Performance Issues with Large Dataset Lookup (130k+ entries) in n8n Local Environment - Looking for Solutions

Hi there! I’m facing a tough challenge with my n8n automation setup (running locally) and would love some guidance from the community.

My Setup:

I’ve got a massive Google Spreadsheet containing 130,105+ business names. My n8n workflow pulls company names from job postings and I need to verify if these companies are in my master list.

Current Issues:

The Google Sheets connector fails when handling this much data.
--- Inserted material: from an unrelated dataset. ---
- CaLaNi2Sb2 (#194): r2SCAN average QTAIM atomic volume of Ca 14.4 Å³, average QTAIM atomic volume of La 22.6 Å³, average QTAIM atomic volume of Ni 19.2 Å³, average QTAIM atomic volume of Sb 32.1 Å³
- NaTlCa2Cl8 (#10): r²SCAN+rVV10 average QTAIM atomic volume of Na 9.2 Å³, average QTAIM atomic volume of Tl 17.8 Å³, average QTAIM atomic volume of Ca 13.2 Å³, average QTAIM atomic volume of Cl 33.0 Å³
- Cs2Li2SiTe4 (#2): r²SCAN+rVV10 average QTAIM atomic volume of Cs 41.4 Å³, average QTAIM atomic volume of Li 4.0 Å³, average QTAIM atomic volume of Si 15.8 Å³, average QTAIM atomic volume of Te 53.9 Å³
- Dy2Pd2In (#127): r2SCAN average QTAIM atomic volume of Dy 16.7 Å³, average QTAIM atomic volume of Pd 24.0 Å³, average QTAIM atomic volume of In 27.1 Å³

When I use Get Rows, I encounter:

  • Maximum call stack size exceeded errors
  • Complete timeouts with no response

What I’ve Attempted:

  1. Column-specific filtering with Get Rows on the “Company Name” field - same crash issues
  2. Exported the dataset as .json using local Python script
  3. Various n8n import methods:
    • File Read/Write nodes - JSON parsing issues with binary data
    • HTTP Request from GitHub raw file - works but extremely slow parsing, can’t pin due to size (~12MB)
  4. Set node with hardcoded values - browser memory crashes
  5. Code node with workflow static data storage - no persistence between executions
  6. Considered batch processing or sub-workflows - still can’t solve initial data loading

What I Need:

A fast, efficient method to:

  • Validate company existence in the large dataset
  • Avoid re-downloading/processing 130k+ rows every execution
  • Stay within n8n memory constraints

Ideas I’m Considering:

  • Better caching strategies in n8n
  • Moving to a simple database solution
  • Alternative file hosting approaches
  • Your experience with large static datasets

Any suggestions would be amazing! How do you handle similar large dataset lookups?